Hybrid offshore energy parks could accelerate the UK’s lead in renewable technologies and maximise the use of an increasingly constrained grid, writes Ian Crossland, Commercial Director of Mocean Energy.
Recent reports, including analysis by the respected Climate Change Committee, all set out the scale of the problem – long lead times for consents plus a decade-long queue to connect to the grid means the UK will have to use every form of renewable energy possible if it is to come close to meeting its low carbon commitments.
On land, the UK government has dropped its de facto ban on onshore wind in England. Countrywide, we are already seeing developers maximising the use of valuable development land, and the grid connections that come with them, by co-locating solar panels and battery storage, and in some cases green hydrogen generation within existing wind farms, to create hybrid energy parks.
This makes perfect sense, both from a developer’s perspective and from that of National Grid: by maximising green power delivery to the network from different sources and more closely aligning supply and demand curves, energy supply can be boosted at peak times and the need for storage therefore reduced.
So why not take the same approach offshore? Creating multi-use offshore energy parks would mean scarce seabed acres could be more fully utilised, protected, and power supplied to the grid during periods of peak demand.
China aside, the UK leads the world in offshore wind development, with gigawatts of fixed bottom farms already generating and a new fleet of floating farms set to come on stream in the next decade and beyond.
These are multi-billion-pound infrastructure schemes which offer the prospect of huge inward investment but take years to develop – with the lack of grid and supply chain bottlenecks major constraints.
Given these constraints, it surely makes sense to replicate the approach of our onshore cousins and maximise the use of this limited grid capacity – and increasingly congested seabed – through multi-use of the ocean.
By fostering novel and emerging technologies, such as ocean power and subsea energy storage, alongside floating offshore wind and/or solar, the UK has a real opportunity to take a global lead, and GB Energy should have a key role to play in that, fostering the use of such technologies and opportunities together
The numbers stack up. A recently published study shows that combined wind-wave farms could lower the cost of energy of the wind farm by 17% through better utilisation of the grid when the wind does not blow.
However, ocean power, and in particular wave, is still in its infancy. Commercially, it is, by its very nature, considered expensive when taken in isolation.
There are also obvious benefits though – balancing the grid, the creation of a home-grown industry with global export opportunities, and reducing the overall need for storage – and costs will come down through further innovation and deployment.
It is a well-trodden and well understood path: solar power started off as ultra-expensive watts in the 1960s space race and look where we are now. It is the same with onshore and offshore wind – cost is a function of deployment at scale and pace.
Having said that, ocean power will not ‘just happen.’ Large scale first-of-a-kind energy projects require £10s of millions of inward investments, and offshore energy parks and grid connections will be required too, which are often beyond the scope of a single developer.

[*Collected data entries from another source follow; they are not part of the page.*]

## SrTaO2N(010) slab (space group #26)
ML-r2SCAN meta-GGA results
ionisation energy: 4.95 eV

## monoclinic zirconium triselenide (101) on hexagonal tungsten disulfide (0001)
ML-r²SCAN+rVV10 results
remark: this method failed a lab check
work of separation per unit area: 0.27 J/m2

## Ni2Ir3Zn4Sn(11-20) slab (space group #160)
an ML model of the study of adsorption in HSE06+D4 (starting from r²SCAN's structures) results
O adsorption energy (HSE06+D4): 0.31 eV

## B1 erbium arsenide (100) on monoclinic zirconium trisulfide (001)
ML-r²SCAN+rVV10 results
remark: this method failed a lab check
work of separation per unit area: 0.48 J/m2

## glassy 48.3Al2O3·24.1B2O3·27.6HfO2
ML-r2SCAN meta-GGA results
remark: a learned potential made the glass
DC dielectric constant: 8.7

## SrMgAg2Sb2 (space group I-4)
ML-r²SCAN and r²SCAN+rVV10 results
high-frequency dielectric constant ε∞: 15.9

## F-43m BeSe(110) on Pnma Sr3GeO(100)
ML-r²SCAN+rVV10 results
remark: this method failed a lab check
work of separation per unit area: 0.62 J/m2

## Zr3Nb7B20 (space group #47)
ML-r2SCAN meta-GGA results
B0: 276 GPa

Estimates, from a fitted model

Columns: ML-estimated volume per atom [Å³]; ML-estimated bulk modulus [GPa]; ML-estimated formation enthalpy [eV per atom]
MgAuP, 17.47 89 -0.48
RbCu4Se3, 20.4 41.9 -0.45
Ca3K3AlAs4 (space group P6_3mc, #186), 28.8 33.0 -0.96
YbMn4Si2, 14.64 108 -0.43
CrP2HO7, 11.49 56 -2.27
HoNi2Ga, 15.82 109 -0.56
Ga2RhSb4Br7O4 (space group P-1, #2), 25.5 20.6 -1.10
ErNbB4, 10.32 233 -0.85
Surrogate-model predictions for real and hypothetical materials.

| formula | symmetry | theory | ε_inf |
|---|---|---|---|
| Li5Be2Cd3InO9 | C2/m | ML-r2SCANh | 3.61 |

Neural-network predictions.

ML-r2SCAN meta-GGA run on LaCu2Si2 (space group I4/mmm), (001) surface finished: r²SCAN adsorption energy of N = -1.33 eV
ML-r2SCAN meta-GGA run on (112)-oriented cubic NiZnP surface (space group F-43m) finished: CH3 adsorption energy (r2SCAN) = 0.48 eV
# Machine-learning estimates for possibly hypothetical materials (not calculations)

Crystal; Symmetry; Theory; Intensity reflection coefficient at 450 nm [%]
YMgZn3; Cmcm; ML-DFT (r2SCAN); 55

ML-r²SCAN gives the Va_O⁰ defect in AsLaO11Sr3Zr4 (No. 4) (oxygen chemical potential at its upper limit) an E_f of 6.58 eV.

Estimates, from a fitted model

# ML-estimated bulk modulus [gigapascals]; ML-estimated volume per atom [Å³]; ML-estimated CTE [10⁻⁶/K]; ML-estimated temperature of fusion [K]; ML-estimated total thermal conductivity [W/(m K)]
Sc₂Cu₂Si₄O₁₃ = 116 11.40 5.1 1800 4.52
Ge₂OTi₄ = 163 14.22 10.6 1900 5.2
RbI₃ = 6.3 45.6 53.3 520 0.457
CaYbSi4N7 = 181 11.22 5.0 2400 10.1
Al₆Zn₂Hg₃Se₁₄ = 45.5 24.6 8.2 1300 1.14
PtBrO = 47.1 19.07 15.5 890 6.3
Ge₃H₄S₉Tl₃ = 18.8 22.2 18.1 620 0.75
monoclinic Eu₀.₀₁Ba₀.₉₉Sb₂ (P2₁/m, no. 11) = 31.5 35.0 16.4 1300 0.83
ordered Cs₀.₅K₂.₅B₅IrO₁₁ = 44.4 13.19 19.7 1100 2.33
Li₄H₃Br₀.₉₅F₀.₀₅O₃ = 20.5 12.02 21.3 790 3.11
FeNiO₂ = 162 9.97 9.8 1800 10.8
cubic Cd₃NTi₃ (Fd3̄m, no. 227) = 135 16.09 12.5 1500 2.33
Ag₈O₉Pb₃Ru = 58 15.86 16.3 1000 0.73
R-3c Fe1.96In0.04O3 = 210 10.13 9.8 1800 9.5
Na₁.₉Li₀.₁HPO₄ = 43.5 11.46 22.6 980 1.40
Ca₀.₄Sr₀.₆F₂ = 72 15.11 19.5 1600 3.95
Sr₂S₇O₁₆ = 20.0 15.51 23.1 540 1.51
Ti₆GaSiC₄ = 170 12.21 9.5 2400 26.8
DyGe₂Ru₂ = 134 17.44 10.4 2000 21.4
hexagonal Sb₅Sn (P6̄2m, no. 189) = 41.4 29.8 15.6 650 14.0
Sr13Fe6C12I8 = 40.3 24.5 17.2 1300 1.85
Zr₃TaFe₈ = 168 14.37 9.7 1900 12.8
KTa(PO₄)₂ = 28.6 14.78 14.6 1400 3.03
HfP₂O₇ = 100 14.17 -2.6 1900 6.8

Output of a DFT surrogate for possibly hypothetical materials:

## Pbam PbZrO3(001) on R-3m Th3N4(0001)
ML-r2SCAN+rVV10 with HSE06 band edges results
valence band offset of PbZrO<sub>3</sub> with respect to Th<sub>3</sub>N<sub>4</sub>: -1.7 eV

## RbTmS<sub>2</sub>(10-14) covered by NaCl(100)
ML-r2SCAN+rVV10 with HSE06 band edges results
remark: 4f levels left out
valence band offset of NaCl with respect to RbTmS<sub>2</sub>: -2.6 eV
Gd1 Mo1 O5 in Cm by ML-r2SCAN+U and HSE06 => maximum thickness-mode electromechanical coupling coefficient k_t² 4.00 %
Ca1 In1 Ir6 P3 in P-6m2 by ML-r2SCAN meta-GGA => interband ε_2 at 0.75 eV 30.5
Li2CO3 (001) with a Cr (110) overlayer by ML-r2SCAN+rVV10 => vertical distance across the interface 2.25 angstrom
Mn1 Sb8 in Immm by ML-r2SCAN meta-GGA => bulk modulus 44 GPa
Cu6 Ge4 La9 Pd1 in I4/mcm by ML-r2SCAN meta-GGA => rms Fermi velocity ⟨v_F²⟩^(1/2) 2.06 ×10⁵ m/s
lithium selenide (Li2Se) in P-62m by ML-r2SCAN meta-GGA => cohesive energy 3.24 eV per atom
Si-ended RuSi (111) with a Ni (111) overlayer by ML-r2SCAN+rVV10 => vertical distance across the interface 1.68 angstrom
K2InTe2 in R-3m by ML-r2SCAN+rVV10 => ρ_calc 3.95 g/cm3
Al1 O6 Ta1 Ti1 in P-31c by ML-r2SCAN with spin–orbit coupling => valence-band spin splitting Δ_v 0.00 meV
Be (0001) (P6_3/mmc) contact to BiOI (001) (P4/nmm) by ML-r2SCAN+rVV10 with HSE06 band edges (remark: this method failed a lab check) => Schottky barrier Φ_p 1.75 eV
Mn1 Sc3 Se8 Y1 Zn1 in Cc by ML-r2SCAN meta-GGA => estimated band gap volume deformation potential 2.83 eV
Na2MoO2F4 in P21/c by ML-r2SCAN meta-GGA => C11 50 GPa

According to ML-DFT (r2SCAN), a TiRh(100) slab (Pm$\bar{3}$m) has a work function Φ of 4.14 eV.
According to ML-DFT (r2SCAN), a Sc$_{2}$ON(10$\bar{1}$1) slab (R$\bar{3}$m) has a work function Φ of 3.12 eV.
At the ML-DFT (r2SCAN) level, a TiAl$_{2}$(111) slab (Fd$\bar{3}$m) shows a work function Φ of 4.33 eV.
According to ML-DFT (r2SCAN), the (001) surface of MgAu5 (C2/m) has a work function Φ of 4.88 eV.
At the ML-DFT (r2SCAN) level, the (01-12) surface of LaTa5C6 (P-3m1) shows a work function Φ of 3.04 eV.
At the ML-DFT (r2SCAN) level, a CuZn$_{2}$Ga(110) slab (Fm$\bar{3}$m) shows a work function Φ of 4.53 eV.
At the ML-DFT (r2SCAN) level, a La$_{2}$Zn$_{2}$In(150) slab (Cmmm) shows a work function Φ of 3.19 eV.
At the ML-DFT (r2SCAN) level, the (100) surface of ZrCu2Ge2 (I4/mmm) shows a work function Φ of 4.48 eV.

# A fitted model's guesses for real and hypothetical materials

crystal; space group; theory; remark; result
Ti3In3ZrSe8; R-3m; ML-r2SCAN+rVV10; -; estimated Eg 0.00 eV
NaGaSi7; C2/m; ML-r2SCAN; without LO-TO splitting; highest Γ-point phonon frequency 482 cm-1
Learned estimates of DFT results for known or invented materials:

Formula & Symmetry & System & Method & Migration barrier [eV] \\
\hline
W$_{5}$Re$_{2}$O$_{22}$ & Cmc2$_{1}$, #36 & migration of the W interstitial, ion charge: 2, path: the easiest & ML-r2SCAN+U on a learned potential's paths & 1.9 \\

- InGeS (R-3m, #166): ML-r²SCAN+rVV10 speed of sound (transverse waves) 2.20 km/s
- Ba2Co3O8 (P-1, #2): ML-r²SCAN+U speed of sound (transverse waves) 2.77 km/s
- Ti2Ni2Ge (C2/c): ML-r2SCAN meta-GGA speed of sound (transverse waves) 2.95 km/s
- TiVAg (P4/nmm): ML-r2SCAN meta-GGA speed of sound (transverse waves) 2.51 km/s
- HfTi3As2Sb2 (P-6m2): ML-r2SCAN meta-GGA speed of sound (transverse waves) 2.92 km/s
- Hf5Mo (Cmmm, #65): ML-r2SCAN meta-GGA speed of sound (transverse waves) 1.96 km/s
- SnNCl4 (P-1): ML-r²SCAN+U+rVV10 speed of sound (transverse waves) 1.41 km/s
- Ho2Sn2S7 (Fd-3m, #227): ML-r2SCAN meta-GGA speed of sound (transverse waves) 2.74 km/s
- YCa2Pd (Cmcm, #63): ML-r2SCAN meta-GGA speed of sound (transverse waves) 1.98 km/s
- BaCaY5Al12 (R-3m, #166): ML-r2SCAN meta-GGA speed of sound (transverse waves) 3.71 km/s
- LaPt3S4 (Pm-3n, #223): ML-r2SCAN meta-GGA speed of sound (transverse waves) 2.10 km/s
- Ca3N2 (P4/mmm, #123): ML-r2SCAN meta-GGA speed of sound (transverse waves) 3.71 km/s
- Sb2OS2 (C2/m, #12): ML-r²SCAN+rVV10 speed of sound (transverse waves) 2.00 km/s
- Zr2P (P-3m1, #164): ML-r2SCAN meta-GGA speed of sound (transverse waves) 3.16 km/s
- NbNi6Sn5Ir3 (C2/m, #12): ML-r2SCAN meta-GGA speed of sound (transverse waves) 2.36 km/s
- Dy3BeCrS7 (P63): ML-r2SCAN meta-GGA speed of sound (transverse waves) 2.82 km/s
- MgMn4V5Te2O20 (P1, #1): ML-r²SCAN+U speed of sound (transverse waves) 2.67 km/s
- Y4ZnGeTe2 (R-3): ML-r²SCAN+rVV10 speed of sound (transverse waves) 2.51 km/s
- GaHf4N3 (P2/m, #10): ML-r2SCAN meta-GGA speed of sound (transverse waves) 3.21 km/s
- HgSbO3 (P21/c, #14): ML-r2SCAN meta-GGA speed of sound (transverse waves) 2.18 km/s
- TaTi2Ni7SnPd2 (R-3m, #166): ML-r2SCAN meta-GGA speed of sound (transverse waves) 2.63 km/s
- Y2GeO6 (P21/c): ML-r2SCAN meta-GGA speed of sound (transverse waves) 2.98 km/s
- PdRu2Rh2 (R-3, #148): ML-r2SCAN meta-GGA speed of sound (transverse waves) 3.41 km/s
- Ni6ZnGa (P-6m2, #187): ML-r2SCAN meta-GGA speed of sound (transverse waves) 2.92 km/s
- CoSi4 (I41/amd, #141): ML-r2SCAN meta-GGA speed of sound (transverse waves) 4.81 km/s
- Ca3Mg3AgSe2 (P-62m, #189): ML-r2SCAN meta-GGA speed of sound (transverse waves) 2.81 km/s
- Nb4CoW5 (Fdd2, #43): ML-r2SCAN meta-GGA speed of sound (transverse waves) 2.57 km/s
- CaLa4PdW2O15 (R3, #146): ML-r2SCAN meta-GGA speed of sound (transverse waves) 2.80 km/s
- C12H17NO7 (C2, #5): ML-r2SCAN meta-GGA speed of sound (transverse waves) 2.27 km/s
- CoPd2Sn4 (R-3m, #166): ML-r2SCAN meta-GGA speed of sound (transverse waves) 2.11 km/s
- NdScCu (P-62m): ML-r2SCAN meta-GGA speed of sound (transverse waves) 1.76 km/s
- Ir3Co3Ge2 (Pmmm, #47): ML-r2SCAN meta-GGA speed of sound (transverse waves) 2.65 km/s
A fitted model's guesses for possibly hypothetical materials

ML-r2SCAN+rVV10 predicts that Ba4SiI3 in No. 13 has a formation energy with spin-orbit coupling of -1.42 eV/atom.
ML-DFT (r2SCAN) gives SrSn4 in Cmcm an elastic constant (C12) of 31 GPa.
ML-DFT (r2SCAN) gives Rh3Mg4 in R-3 a plasmonic quality −ε1/ε2 at 633 nm of 0.37.
ML-r2SCAN+rVV10 gives the sodium zinc terbium bromide NaZnTbBr6 in No. 163 a density of 4.55 g/cm³.
ML-DFT (r2SCAN) predicts that Sc3Ti3C4S2 in No. 189 has a resistivity times mean free path of 29.3 ×10⁻¹⁶ Ω m².
ML-r2SCAN+rVV10 shifted to the HSE06 gap predicts that ruthenium disulfide in No. 61 has an efficiency of an ideal solar cell 0.5 μm thick by direct absorption of 13.6 %.
ML-DFT (r2SCAN) gives Al3Au8 in C2/m a resistivity times mean free path of 13.7 ×10⁻¹⁶ Ω m².
ML-DFT (r2SCAN) predicts that the La-Al-W compound LaAlW in No. 74 has a reflectance (450 nm) of 55.6 %.
ML-DFT (r2SCAN) predicts that the Ta-Nb-Zn compound Ta2Nb3Zn2 in No. 12 has a states at the Fermi level of 0.82 per eV per atom.
ML-r2SCAN+rVV10 with HSE06 band edges gives a fluorine substitutional on tellurium in Sc2TeSe2 in No. 71 (in the growth that favours it most) (remark: further charges may be stable) a formation energy with Fermi level at valence band top (charge 0) of 1.74 eV.
ML-DFT (r2SCAN) gives itsiite (Ba2CaSi4B2O14) a distance to the next valence band of 0.003 eV.
ML-DFT (r2SCAN) gives the Ca-Zn-In compound Ca2Zn15In2 in No. 166 a reflectance (550 nm) of 73.6 %.
ML-r2SCAN+rVV10 with HSE06 band edges predicts that a magnesium substitutional on indium in indium aluminum arsenide InAl2As3 in No. 9 (in the growth that favours it most) (remark: further charges may be stable) has a formation energy with Fermi level at valence band top (charge -1) of 1.21 eV.
ML-DFT (r2SCAN) gives the Mn-Pt-Zn compound Mn2Pt9Zn in No. 123 a Debye temperature of 297 K.
ML-r2SCAN+SOC gives Ta7VPb2N3O19 in No. 21 a valence spin splitting of 0.20 meV.
ML-r2SCAN+rVV10 gives I4/mcm Ta2B(001) on P-3m1 Ge2Sb2Te5(0001) an interface dipole of 0.73 eV.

# Estimates from a network trained on simulations for materials that may not exist

[ML-r2SCAN+rVV10] ML HfSe₂ supported on Cu(110): unrelaxed work of separation = 1.00 J/m²
[an ML model of the study of a defect (r2SCAN, against HSE06's band edges)] Ga₇BN₈ in Cm, #8, point defect Cu_Ga (remark: further charges may be stable): defect's formation energy in mid-gap, under the growth that favours it = 3.09 eV
[ML-HSE06 hybrid DFT] BaCdSiTe₄ in P4/nbm, #125, point defect Co_Te (remark: further charges may be stable): transition level above valence band (0/-1) = 1.17 eV
[ML-r2SCAN with HSE06 band edges] SrLaGa₃O₇ in Cmm2, #35, point defect F_O, in the growth that favours it most (remark: further charges may be stable): formation energy with Fermi level in mid gap = 0.00 eV
[ML-r2SCAN+rVV10] non-crystalline PbO–SiO₂ (52 mol% PbO, 48 mol% SiO₂) (remark: a learned potential made the glass): density = 5.88 g/cm³
[ML-r2SCAN+rVV10] Zr3Sn4N6O26 in P312: estimated band gap = 3.05 eV
[ML-r2SCAN+rVV10 with HSE06 band edges] tetragonal MoO₂(100) on top of rock-salt MgO(100) (remark: this method failed a lab check): electron barrier = 5.19 eV
[ML-r2SCAN+rVV10] CsHTe in Pbca, #61, (010) slab: ionization energy = 4.23 eV
[ML-HSE06 hybrid DFT] WO(P2O7) in C2/m, Sm on W's site (remark: further charges may be stable; 4f levels left out): transition level above valence band (+1/0) = 0.72 eV
[ML-HSE06 + spin-orbit coupling] Hg₀.₁₂₅Zn₀.₈₇₅S₀.₁₈₇₅Se₀.₈₁₂₅/InAs interface, strained to AlAs₀.₃₁₂₅Sb₀.₆₈₇₅ (001) (remark: this method failed a lab check): electron barrier from the first layer into the second = -0.51 eV
[ML-r2SCAN+rVV10 with HSE06 band edges] film of cubic CaO(100) on orthorhombic CsO(011), coincidence cell 2: valence offset (film less substrate) = -2.50 eV
[ML-r2SCAN with HSE06 band edges] Si(111)–WIr₃ interface, with interfacial W (remark: this method failed a lab check): electron barrier = 0.69 eV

amorphous Si71Al22Cu7 oxide by an ML model of a learned potential -> mass density 2.3 g/cm^3
glassy Lu₃₂.₃B₁₃.₂O₂₇.₃N₂₇.₃ by ML-r2SCAN (remark: a learned potential made the glass) -> ε(0) 15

Learned estimates of DFT results for materials that may not exist (not first-principles results)

Crystal & Functional & Remark & Work of separation [J/m²] \\
\hline
Ga(010) bonded to HfO2(101) (tetragonal zirconia structure) & ML-r2SCAN+rVV10 & this method failed a lab check & 0.7 \\
K(110) bonded to TiSi2(111) (C49 structure) & ML-r2SCAN+rVV10 & this method failed a lab check & 1.0 \\
Mg(0001) bonded to TiSi2(111) (C54 structure) & ML-r2SCAN+rVV10 & this method failed a lab check & 1.6 \\
Bi(0001) bonded to Al2SiO5(101) (andalusite type) & ML-r2SCAN+rVV10 & this method failed a lab check & 0.3 \\
Pt(111) bonded to Ta2C(0001) (anti-CdI2 type) & ML-r2SCAN+rVV10 & this method failed a lab check & 6.1 \\
Cr(110) bonded to Mo-terminated Mo3Si(001) (A15 type) & ML-r2SCAN+rVV10 & this method failed a lab check & 4.0 \\
Ga(010) bonded to Al-terminated Ti2AlN(0001) (211 MAX type) & ML-r2SCAN+rVV10 & this method failed a lab check & 2.1 \\
Al(111) bonded to Ti2N(101) (anti-rutile type) & ML-r2SCAN+rVV10 & this method failed a lab check & 2.8 \\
P63/mmc Ti2AlN(10-10) on Fm-3m PbTe(100) was studied in ML-r²SCAN+rVV10 (remark: this method failed a lab check), where its work of separation equals 0.9 J/m².

Within ML-r²SCAN+rVV10, P21/c La2Si2O7(011) on P4/mmm TiAlN2(110) [rock salt (100)], fit 3 (remark: this method failed a lab check) is found to have a work of separation of 1.1 J/m².

I4mm BaSrTi2O6(100) [perovskite (110)] on C2/c SnNb2O6(100) was studied in ML-r²SCAN+rVV10 (remark: this method failed a lab check), where its work of separation equals 0.7 J/m².

a film of fcc Pt(100) on cubic AuZn(110) was studied in ML-r²SCAN+rVV10 (remark: this method failed a lab check), where its work of separation equals 3.9 J/m².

# Surrogate-model predictions for possibly hypothetical materials (not simulated directly)

| crystal | space group | method | resistivity ρ at 300 K [μΩ·cm] |
|---|---|---|---|
| CrRh5 | P-62m, #189 | ML-GGA-PBEsol | 21.4 |
| Ta2HfIn | Fm-3m | ML-r²SCAN | 47 |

compound; space group; functional; ideal solar cell efficiency η (thickness L = 0.5 μm, direct absorption) [%]
CaCo₂AsO₆; No. 146; ML-r2SCAN+U shifted to the HSE06 gap; 0.2
C₁₅H₁₂Cl₂N₂; No. 2; ML-r2SCAN+rVV10 shifted to the HSE06 gap; 0.1
C₅H₆N₄OCr; No. 15; ML-r2SCAN+rVV10 shifted to the HSE06 gap; 0.2
Na2CuTiO4; Pmmm; ML-r2SCAN+U shifted to the HSE06 gap; 0.7
orthorhombic ytterbium orthoaluminate; -; ML-r2SCAN shifted to the HSE06 gap; 0.0
Rb₂LiFeO₃; No. 67; ML-r2SCAN+U shifted to the HSE06 gap; 0.0
Y₂TeS₂; No. 164; ML-r2SCAN+rVV10 shifted to the HSE06 gap; 3.2
Cs₂N₂S; No. 15; ML-r2SCAN+rVV10 shifted to the HSE06 gap; 3.3
TlZrS₂I; No. 11; ML-r2SCAN+rVV10 shifted to the HSE06 gap; 18.7
Y3Ga4Ag4SbS14; P-1; ML-r2SCAN shifted to the HSE06 gap; 7.0
SrGe(GaO₃)₂; No. 148; ML-r2SCAN shifted to the HSE06 gap; 0.0
Ba₁₂Lu₂Ga₄O₂₁; No. 63; ML-r2SCAN+rVV10 shifted to the HSE06 gap; 0.0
HfTeO5 [Cc] by ML-r2SCAN meta-GGA → hole mass 2.95 m_e
rhombohedral Mg2HgSeS2 [R32, No. 155] by an ML model of a calculation of effective masses (r2SCAN on HSE06+D3's structure, without spin-orbit coupling) → mean hole mass 1.30 mₑ
orthorhombic Mn4SnS8 [F222, No. 22] by ML-r2SCAN meta-GGA → hole mass 1.80 m_e
rhombohedral InSnSiAs [R3m, No. 160] by ML-r2SCAN+rVV10 → hole mass 0.273 m_e
monoclinic Tl4TeS [P2_1, No. 4] by ML-r2SCAN+rVV10 → hole mass 0.56 m_e
FrLiN2H4S2Te6 [P21] by ML-r2SCAN meta-GGA → hole mass 1.03 m_e
Ca3MgBr6Cl2 [C2/m] by ML-r2SCAN+rVV10 → hole mass 2.11 m_e
tetragonal BaSr2Al6H24 [P4/mcc, No. 124] by ML-r2SCAN meta-GGA → hole mass 1.15 m_e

Estimates, from a fitted model

For each compound: ML-estimated lattice constant a [Å]; ML-estimated bulk modulus [GPa]; ML-estimated volume per atom [Å³/atom]; ML-estimated Debye characteristic temperature [kelvins]; ML-estimated fusion temperature [K]
tetragonal FeKSb [P4/nmm]: 4.42 30 27.3 208 1100
Fe0.6Mg0.38Mn0.02Si0.06Ge0.94O3 [R-3c]: 6.4 140 11.18 528 1500
As7Zr2Pt12 [P-6]: 8.8 180 16.25 207 1400
tetragonal Eu0.99Sr0.01Cu1.82Sb2 [P4/nmm]: 4.52 59 22.1 211 1200
cubic Au0.1Sr0.9 [Im-3m]: 10.3 15 50.2 135 990
hexagonal K3NO6Sr2 [P-62m]: 7.2 48 16.46 322 1200
Ce0.46La0.54Ir9Ge4 [I4/mcm]: 8.2 230 15.73 264 1900
AgSiGeFErTe5 [Fm-3m]: 9.9 32 27.5 165 990
hexagonal As7Ho2Ni12 [P-6]: 9.5 150 13.66 337 1400
cubic Cl6EuNaRb2 [Fm-3m]: 10.9 21 30.2 184 980
ZnCo2P2 [I4/mmm]: 3.67 140 12.76 411 1300
hexagonal ClLiNa6O7 [P63mc]: 8.1 43 12.69 434 900
cubic Ni0.382Fe2.4776Zn0.1304O4 [Fd-3m]: 8.3 190 10.40 548 1700
cubic Ta0.92Ti0.08OsSb [F-43m]: 6.31 190 19.27 275 2200
tetragonal Fe2Si2Tm [I4/mmm]: 3.88 140 14.92 412 1800
cubic Hf0.56Nb0.44Ni2Au [Fm-3m]: 5.91 190 14.15 274 1700
cubic GaGd3O [Pm-3m]: 4.69 80 21.7 260 1800
NaNiPS4 [I4/mcm]: 7.2 25 21.0 255 1000
cubic GaSiTb3 [Pm-3m]: 5.40 70 25.0 291 1700
tetragonal EuMn6O12Si [I41/acd]: 10.2 170 10.71 501 1700
cubic AlNiTi2 [Pm-3m]: 4.18 130 15.06 439 1600
cubic CuIn2Se4 [Fd-3m]: 9.0 56 24.6 193 1100
cubic Al3Sc0.77Y0.23 [Pm-3m]: 4.14 90 17.91 549 1600
cubic AgGdPt4 [F-43m]: 7.1 190 17.40 244 1900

However, the Crown Estate and the UK government – including through GB Energy – now have all the levers required to make wave, or rather ocean energy, and hybrid energy parks a genuine prospect for the future.
As a state-backed site developer, GB Energy can ensure that seabed areas are pre-consented for as many future uses as possible, including wave; and as seabed owner, the Crown Estate can mandate the adoption of multiple technologies as a pre-requisite for new leases as part of a well thought-out business plan to capitalise on ‘more out of less.’ The Crown Estate Scotland could do the same.
In parallel, the UK government can ensure future contract for difference (CfD) rounds require bidders to include a set number of new technologies in auction rounds.
Hybrid offshore energy parks could be modest at first – say 10 MW of new technologies per GW of offshore wind. The effect on technology firms like Mocean Energy would be transformational though, as we have seen with floating solar sites in the Netherlands. With firm orders from major developers, deployment would go up and costs would come down, and energy users would reap the benefits
The only word of caution is against trying to squeeze too much out of the sector – if the Crown Estate demands high lease fees and the CfD mechanism continues to focus solely on cost, then global investors may take their mobile capital elsewhere, and no-one will win. There needs to be enough in it for investors to use the UK supply chain and make a decent return.
But get it right, and the prize is appealing. Multi-use offshore energy parks would offer better use of the seabed, ocean space, maximise grid utilisation, and would foster a new wave of home-grown technology development.
Now is a key moment for the country, for GB Energy, and for a more diverse energy supply.